Solskjaer has reinvigorated [Nemanja] Matic but he needs someone alongside him and it exposed the fact that squad-wise, they're looking short. PSG were smarter and shrewder - they were missing [Edinson] Cavani and Neymar and yet they still have probably the best squad in the Champions League.
United are very much still a work in progress. Solskjaer has made such a difference but it highlighted the fact that the club are right to leave it until the end of the season before making a decision on who is the next permanent manager.
Solskjaer is absolutely in pole position. It's hard to think of someone else with a higher profile who could've had such an impact in such a short space of time.
They will probably go out of the Champions League, but the question now is whether they can get into the top four.
I think United are wise to leave it until the end of the season to make that decision. I don't think they've made it yet, and they will leave it until the final furlong.
I think tactically and from an experience point of view, Solskjaer has the chance to prove whether he is the man to take United on, as for me they can be the biggest club in the world, but they have to make the right appointment.
It has to be spot on for United to get back to where they need to be, because they're such a global power.
Solskjaer's reaction to the two injuries was at the very least questionable. In the first half, their pace brought caution to PSG because they were so conscious of being caught on the break, but [Alexis] Sanchez now looks physically shot and [Juan] Mata made the game stodgier.
That released PSG, and I wondered at the time why he didn't bring on [Romelu] Lukaku. What's key now is how they react to that first defeat.
No matter how well the first two months have gone, if he has a wobble and a few struggles now, those first two months evaporate. You could argue only now is when the real work starts.
The psychological factor in his initial appointment is so big, and given the change compared to [Jose] Mourinho, now it levels out a little bit. We will get to see the real Solskjaer but the squad is short and the PSG game exposed that.
The squad needs recruitment but it is still good enough to get into the top four, and had they not got a PSG, Barcelona or a Real Madrid, they might have got a bit further in the Champions League.
You're allowed to get better [after the failure of Cardiff]. Have a look at Joachim Low's record before he became the Germany manager. Not everything Sir Alex Ferguson did in Scotland before Aberdeen was an unqualified success.

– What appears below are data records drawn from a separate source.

| Formula | Symmetry | System | Method | Remark | Result |
|---|---|---|---|---|---|
| solid Ga2(hmds)2(Me)2(NH2)2 | - | molecular crystal, space group P21/c, Z = 2 in the primitive cell | rev-vdW-DF2 | - | ρ_calc 1.312 g/cm3; unique-axis lattice constant 16.274 Å |
| CoSi2 | Fm-3m | randomly distributed P_Si substitutional defects, 18% of Si sites, equivalent to 12.1 per 100 total lattice sites | DFT-PBEsol | - | crystal density 5.18 g/cm3; ΔV/V0 vs. the defect-free crystal with equal site count (uncertainty ≥ 0.5 percentage points) -0.7 % |
| wurtzite AlN with 25% Mg and 8.33% W on the cation sublattice | - | σ = 0, single SQS configuration, Al32Mg12W4N48 | r2SCAN+rVV10 | - | crystal density 3.954 g/cm3; effective frequency of polar phonons polarised perpendicular to c 584 1/cm; effective frequency of polar phonons polarised along c 528 1/cm |
| solid Zr(mmp)2(OtBu)2 | - | molecular crystal, space group P212121, 4 formula units per primitive cell, an ordered model of a disordered crystal | rev-vdW-DF2 | - | ρ_calc 1.293 g/cm3; shortest unit-cell edge 9.896 Å; second-longest unit-cell edge 10.727 Å; largest of the lattice parameters a, b and c 21.473 Å |
| solid Ga(dmae)2Cl | - | molecular crystal, space group Pna21, 4 formula units per primitive cell, an ordered model of a disordered crystal | rev-vdW-DF2 | - | ρ_calc 1.542 g/cm3; shortest unit-cell edge 9.285 Å; second-longest unit-cell edge 10.631 Å; largest of the lattice parameters a, b and c 12.285 Å; lowest optical phonon frequency at Γ 25 1/cm |
| vacancy-compensated Gd-doped Pca2₁ ZrO2, Gd on 6.25% of cation sites and vacancies on 1.56% of O sites | - | (001) film, -1% epitaxial strain, one Zr30Gd2O63 SQS supercell | r2SCAN+rVV10 | - | crystal density 6.206 g/cm3; effective polar phonon frequency 290 1/cm |
| wurtzite AlN with substitutional Zn on 12.5% of cations, charge-compensated by N vacancies on 4.17% of the N sublattice | - | σ = 0, single SQS configuration, Al42Zn6N46 | r2SCAN+rVV10 | - | crystal density 3.526 g/cm3; effective frequency of polar phonons polarised perpendicular to c 654 1/cm; effective frequency of polar phonons polarised along c 587 1/cm |
| solid Zr(C5H5)(NMe2)2Cl | - | molecular solid, space group: P21/c, formula units per primitive cell: 4, packing: hypothetical, from the Ti analog | rev-vdW-DF2 | - | ρ_calc 1.537 g/cm3; unique-axis lattice constant 11.127 Å |
| wurtzite AlN with substitutional Mg on 12.5% of cations, charge-compensated by N vacancies on 4.17% of the N sublattice | - | σ = 0, single SQS configuration, Al42Mg6N46 | r2SCAN+rVV10 | - | crystal density 3.102 g/cm3; effective frequency of polar phonons polarised perpendicular to c 643 1/cm; effective frequency of polar phonons polarised along c 580 1/cm |
| polar o-phase (Pca21) HfO2 containing uncompensated O vacancies at a site concentration of 3.12% | - | (001) film under 0% biaxial epitaxial strain, Hf32O62 cell | r2SCAN+rVV10 | - | crystal density 10.558 g/cm3; effective polar phonon frequency 315 1/cm |
| Cu | Fm-3m | randomly placed Al atoms on Cu sites, 2.9 per 100 lattice sites | DFT-PBEsol | - | crystal density 9.11 g/cm3; ΔV/V0 vs. the defect-free crystal with equal site count (uncertainty ≥ 0.5 percentage points) 1.1 % |
| solid-state Hf(C5H5)2Cl2 | - | molecular solid, space group: P-1, formula units per primitive cell: 4, packing: hypothetical, from the Zr analog | rev-vdW-DF2 | - | ρ_calc 2.441 g/cm3; lowest optical phonon frequency at Γ 22 1/cm |
| aluminum and fluorine co-doped monoclinic Hf0.5Zr0.5O2 (P21/c) with cation-site and anion-site dopant fractions of 3.12% and 1.56% respectively | - | σ = 0, single SQS configuration, Zr16Hf15AlO63F | r2SCAN+rVV10 | - | crystal density 7.786 g/cm3; effective polar phonon frequency 349 1/cm |
| (Y, Ta) co-doped monoclinic ZrO2 (P21/c) with 12.5% Y and 12.5% Ta on the cation sites | - | σ = 0, single SQS configuration, Zr24Y4Ta4O64 | r2SCAN+rVV10 | - | crystal density 6.341 g/cm3; effective polar phonon frequency 338 1/cm |
| Ga-doped wurtzite Al0.67Sc0.33N with Ga on 8.33% of cation sites | - | (0001) film, 0% epitaxial strain, one Al28Sc16Ga4N48 SQS supercell | r2SCAN+rVV10 | - | crystal density 3.619 g/cm3; effective frequency of polar phonons polarised perpendicular to c 604 1/cm; effective frequency of polar phonons polarised along c 487 1/cm |
| amorphous phase of Pd80Si20 | - | nonmagnetic calculation | RPBE on rescaled r2SCAN cells | not checked against measurements; a learned potential made the glass | volumetric mass density 9.72 g/cm3 |
| solid-state HfI4 | - | polymeric chains, space group C2/c, 4 formula units in the primitive cell | rev-vdW-DF2 | - | ρ_calc 5.732 g/cm3; unique-axis lattice constant 11.694 Å |
| monoclinic ZrO2 (P21/c) with compensating vacancies on 3.12% of the O sites and 12.5 cat.% La successively filling adjacent cation planes perpendicular to the b axis of the polar phase | - | supercell of Zr28La4O62, σij = 0 for all components | r2SCAN+rVV10 | - | crystal density 5.873 g/cm3; effective polar phonon frequency 315 1/cm |
| Ga/F co-substituted tetragonal ZrO2 of space group P42/nmc, with Ga on 6.25% of cation sites and F on 3.12% of anion sites | - | σ = 0, single SQS configuration, Zr30Ga2O62F2 | r2SCAN+rVV10 | - | crystal density 6.027 g/cm3; effective polar phonon frequency 225 1/cm |
| monoclinic P21/c HfO2 with 6.25% cation-site Mg doping and 3.12% of O sites vacant for charge compensation | - | polar-phase (001) in-plane lattice, ε∥ = 0%, this phase in its lowest-energy epitaxial orientation, single quasirandom Hf30Mg2O62 supercell | r2SCAN+rVV10 | - | crystal density 9.764 g/cm3; effective polar phonon frequency 348 1/cm |
| OsSi | Pm-3m | randomly distributed Si_Os substitutional defects, 12% of Os sites, equivalent to 6.1 per 100 total lattice sites | DFT-PBEsol | many defects may have changed form on relaxing | crystal density 12.7 g/cm3; ΔV/V0 vs. the defect-free crystal with equal site count (uncertainty ≥ 0.5 percentage points) 2.3 % |
| wurtzite AlN with substitutional Ca on 12.5% of cations, charge-compensated by N vacancies on 4.17% of the N sublattice | - | σ = 0, single SQS configuration, Al42Ca6N46 | r2SCAN+rVV10 | - | crystal density 3.187 g/cm3; effective frequency of polar phonons polarised perpendicular to c 578 1/cm; effective frequency of polar phonons polarised along c 518 1/cm |
| polar orthorhombic (Pca21) HfO2 with Mg on 3.12% of the cation sites and compensating vacancies on 1.56% of the O sites | - | (001) film at +2% biaxial strain, one quasi-random Hf31MgO63 cell | r2SCAN+rVV10 | - | crystal density 10.003 g/cm3; effective polar phonon frequency 286 1/cm |
| monoclinic Hf0.5Zr0.5O2, space group P21/c, with Ti substituted on 12.5% of the cation sublattice | - | polar-phase (001) in-plane lattice, ε∥ = 0%, this phase in its lowest-energy epitaxial orientation, single quasirandom Hf14Zr14Ti4O64 supercell | r2SCAN+rVV10 | - | crystal density 7.670 g/cm3; effective polar phonon frequency 334 1/cm |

You're allowed to fail. If you read any billionaire's book, you read far more from failure than any success, apart from in football!
It's not right - you're allowed to grow from the Cardiff experience, and you're also allowed to lose to the better team, and PSG were just better.
If you've got [Kylian] Mbappe as your centre-forward, you've got a puncher's chance. You can say the defence needs an upgrade, but I'm not sure there's a centre-half in the world who can handle Mbappe when he's on the run.
I don't think you can read too much into that one result against the body of work that went before it. I know beating Huddersfield and Cardiff is not like beating PSG, but that was a club that weren't really capable under Mourinho - you couldn't guarantee that, but Ole changed that.
They've got Liverpool, Chelsea, Manchester City coming up, and that will be a big test but you can't rule out what he's already done.